Sunday, June 9, 2013

Review: "Desolation Road" by Ian McDonald

Desolation Road
By Ian McDonald
(Pyr/Prometheus Books)

    For three days Dr. Alimantando had followed the greenperson across the desert. Beckoned by a finger made of articulated runner beans, he had sailed over the desert of red grit, the desert of red stone, and the desert of red sand in pursuit of it. And each night, as he sat by his fire built from scraps of mummified wood, writing in his journals, the moonring would rise, that tumbling jewel-stream of artificial satellites, and it would draw the green person out of the deep places of the desert.

     That's the opening paragraph of Ian McDonald's 1988 debut novel Desolation Road, which I've just finished reading for the first time. It grabbed me when I read it in the bookstore. Red sand? So it's set on Mars. Greenperson made of articulated runner beans? So it's a plant person. Sailed over the desert? So it's some unconventional technology. That's more information than you usually get in one paragraph, particularly the opening paragraph.
     The downside of so much information is that it takes longer to read. It's taken me three weeks to read its 363 pages, and at times I considered just stopping and reading something less difficult. I'm glad I didn't.
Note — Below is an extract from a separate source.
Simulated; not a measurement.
{"formula": "SrAgAlF6", "space_group": "P-31c", "property": "band gap under pressure", "method": {"name": "r²SCAN, from cells of slightly less and more volume with the shape and atoms relaxed, at 0 K", "program": "dft", "known_error": "In our tests of r²SCAN on nine mostly stiff crystals without moments, the gap's dE/d ln V was on average 1.0 eV from the measured one and its dE/dP 7 meV per GPa, though a soft crystal's error per GPa can be many times that."}, "notes": ["The remaining notes are on the crystal's structure and ground state.", "r²SCAN puts Cu's and Ag's filled d levels too high, so such a compound's gap is typically 1 to 2 eV too narrow, and can close."], "caution": "Some of these results are doubtful; see the notes after them.", "structure": {"cell": {"a": 5.661, "c": 9.487}, "sites": [["Ag", "2c", "1/3", "2/3", 0.25], ["Sr", "2b", 0, 0, 0], ["Al", "2d", "2/3", "1/3", 0.25], ["F", "12i", 0.0791, 0.3972, 0.6395]], "relaxed_in": "r²SCAN", "starting_structure": "a calculated one from the Open Quantum Materials Database"}, "values": {"gap_slope_with_pressure_meV_per_GPa": 7.6, "gap_slope_with_log_volume_eV": -0.42, "least_direct_gap_slope_with_log_volume_eV": -0.42, "hydrostatic_bulk_modulus_GPa": 55.6}, "ground_state": {"method": "r²SCAN", "program": "dft", "energy_above_hull_meV_per_atom": 45, "band_gap_eV": 3.56, "magnetic_order": "none"}, "notes_on_the_results": {"notes": ["With 2% less and more volume (steps of 0.02 in ln V), and the shape and atoms relaxed, the pressure changes by +1.14 and −1.08 GPa, which is a bulk modulus of 55.6 GPa. Each 1% of volume changes a by 0.08% and c by 0.83%.", "The r²SCAN gap changes by +8 meV when squeezed and by −9 meV when stretched, so dE/d ln V is −0.42 eV and dE/dP is 7.6 meV per GPa.", "The gap stays direct, so the least direct gap has nearly the same slope.", "A slope of under 1 eV in the volume is within the method's error, so even its sign is unsure."]}, "run_times": {"this_property": ["r²SCAN relaxation in a fixed cell, 5 runs (18 atoms, 196 k-points): from 7 s (1 step) to 18 s (4 steps) on 16 vCPUs (AMD EPYC), summing to 61 s.", "r²SCAN single point with band energies, 3 runs (18 atoms, 48 k-points): from 10 s to 16 s (both of those: bands at 30 k-points) on 4 vCPUs (AMD EPYC), summing to 37 s.", "Together these used 19 vCPU-minutes."]}}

     It's a very dense novel, and a more conventional writer might have cut out some of the details and characters, or made the book a trilogy. It takes place on a terraformed Mars, and details the founding, developmenft and ultimate demise of the community of Desolation Road over a 23-year period.
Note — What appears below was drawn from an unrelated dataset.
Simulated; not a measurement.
{"formula": "Ca3Mn2Si4O14", "space_group": "C2/c", "property": "band gap", "method": {"name": "HSE06, without phonons or spin–orbit coupling", "program": "dft", "known_error": "In our tests on 44 magnetic insulators of 3d metals, HSE06 missed the measured gap, mostly an edge of absorption, by 0.7 eV on average, and was usually too wide."}, "notes": ["The least direct gap is taken within one spin.", "Excitations within a partly filled d shell can absorb light far below this gap.", "Coordinates of k are in the reciprocal axes of the conventional cell.", "The remaining notes are on the crystal's structure and ground state.", "The measured crystal that matches it was made under high pressure, and may be only metastable at normal pressure.", "r²SCAN+U can choose the wrong magnetic order, or give one to a crystal that really has none."], "caution": "The crystal's structure or ground state is in some doubt; see the notes after the results.", "structure": {"cell": {"a": 16.909, "b": 7.645, "c": 10.04, "beta": 123.01}, "sites": [["Ca", "4e", 0, 0.342, 0.25], ["Ca", "8f", 0.1971, 0.0331, 0.459], ["Mn", "4a", 0, 0, 0], ["Mn", "4e", 0, 0.7859, 0.25], ["Si", "8f", 0.1265, 0.3414, 0.6452], ["Si", "8f", 0.1774, 0.2878, 0.1577], ["O", "8f", 0.0519, 0.4045, 0.6873], ["O", "8f", 0.0659, 0.0385, 0.7177], ["O", "8f", 0.0873, 0.2088, 0.4974], ["O", "8f", 0.1028, 0.1608, 0.0175], ["O", "8f", 0.1666, 0.4903, 0.0924], ["O", "8f", 0.1821, 0.289, 0.321], ["O", "8f", 0.2207, 0.2739, 0.8156]], "relaxed_in": "r²SCAN+U (U = 1.7 eV on Mn)", "starting_structure": "a measured one from the Crystallography Open Database"}, "values": {"band_gap_eV": 3.78, "gap_type": "indirect, but nearly direct", "valence_top_at": "Γ", "conduction_bottom_at": "zone-boundary point k = (1, 0, 0)", "least_direct_gap_eV": 3.79, "least_direct_gap_at": "zone-boundary point k = (1, 0, 0)", "sizes_of_the_largest_moments_within_atomic_spheres_μB": {"Mn": 3.32}}, "ground_state": {"method": "r²SCAN+U", "program": "dft", "energy_above_hull_meV_per_atom": 7, "band_gap_eV": 2.24, "magnetic_order": "ferromagnetic", "kind_of_order_is_decided_in_this_method": false}, "notes_on_the_results": {"notes": ["Both edges belong to the majority spin.", "The remaining notes are on the crystal's structure and ground state.", "The magnetic order is undecided, since the lowest states are too close to rank with confidence."]}, "run_times": {"this_property": ["HSE06 single point with band energies (46 atoms, 16 k-points, bands at 3 k-points, spin-polarised): 82 s on 32 vCPUs (AMD EPYC)."]}}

     Most of the chapters are quite short and concern one character or family as they arrive at, settle in or disrupt Desolation Road. I was reminded of Ray Bradbury's episodic Martian Chronicles, Kurt Vonnegut's mini-chaptered Cat's Cradle and the "condensed novels" of J.G. Ballard's The Atrocity Exhibition. Like the latter, the brief chapters tended to slow down my reading. Still, there was so much going on, so much exposition hidden in throwaway lines that I felt compelled to read on, though not always immediately. Sometimes I needed a break between even brief chapters.
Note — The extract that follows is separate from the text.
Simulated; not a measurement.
{"formula": "V5Mn", "space_group": "Cmmm", "property": "Bader charges", "method": {"name": "r²SCAN, with Bader's analysis of the density", "program": "our DFT code", "known_error": "In our tests on over 100 crystals, our DFT code's and VASP's mean charges of an element differed by 0.01 e in the median, and by about 0.3 e at most, in perchlorates, where our DFT code's match a calculation with all the electrons."}, "notes": ["Sites are numbered by element in the order of the structure's list, and are given only where an element's atoms differ by 0.05 e or more.", "A Bader charge is not an oxidation state: in a salt it's usually smaller, and in an alloy it also counts how the atoms share the space.", "Our own script averages the atoms' charges, and gives any maximum of the density on a bond between two like atoms of a non-metal or metalloid to those atoms.", "Electrons between the atoms, as in an electride, count as an atom's unless the density has a maximum there.", "The remaining notes are on the crystal's structure and ground state.", "r²SCAN can give a metal moments that are too large, or that the real one lacks, and can choose the wrong order."], "structure": {"cell": {"a": 4.211, "b": 12.559, "c": 2.96}, "sites": [["V", "2a", 0, 0, 0], ["V", "4i", 0, 0.3341, 0], ["V", "4j", 0, 0.169, 0.5], ["Mn", "2c", 0.5, 0, 0.5]], "relaxed_in": "r²SCAN", "starting_structure": "a calculated one from the Alexandria database"}, "values": {"mean_charges_e": {"V": 0.17, "Mn": -0.85}, "charges_of_unlike_sites_e": {"V1": 0.34, "V2": 0.19, "V3": 0.07}, "mean_basin_volumes_Å3": {"V": 12.6, "Mn": 15.4}}, "ground_state": {"method": "r²SCAN", "program": "our DFT code", "energy_above_hull_meV_per_atom": 14, "magnetic_order": "antiferromagnetic"}, "run_times": {"this_property": ["Our DFT code, r²SCAN single point with Bader charges (12 atoms, 528 k-points, spin-polarised): 40 s on 16 vCPUs (AMD EPYC)."]}}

     You do need to read carefully. McDonald doesn't feel the need to coddle his readers. For instance, it is mentioned several times that age 10 is when young people become adults on Mars, which might seem extremely young unless you stop to consider that the Martian year is 1.8 times as long as an Earth year.
     Although Desolation Road is clearly science fiction, it has enough fantasy elements that many have compared it to the magic realism of Gabriel Garcia Marquez and other Latin American authors. it also has some science fictional elements that some fans don't consider hard science, such as time travel.
     There is also a lot of politics, but mostly of a plague-on-all-their-houses sort. Big business practices are hard on workers and the environment. Workers are exploited by so-called informers. Religions based around sincere "messiahs" are co-opted by power-hungry churches. Privatizing government services, such as courts, leads to abuses. And the little guy gets stepped on by all of the above and can't do much about it.
     Still, there are heartwarming personal stories, love stories, tragedies, miracles and all kinds of wonder.
     (The title, if I'm not mistaken, was inspired by Bob Dylan's song "Desolation Row.")
     One depressing thing about this edition of the book is the number of typos. As a copy editor and proofreader, I'm disappointed when a book, a reprint of a book no less, goes through the whole production process and a reference to Steeltown becomes Seeltown with no one catching it or, if it was caught, no one fixing it. That's the state of the industry now; I caught an error in the Sunday New York Times, too. I do expect better of books than even a prestigious newspaper, however. (Now laugh at any mistakes you find in this blog post.)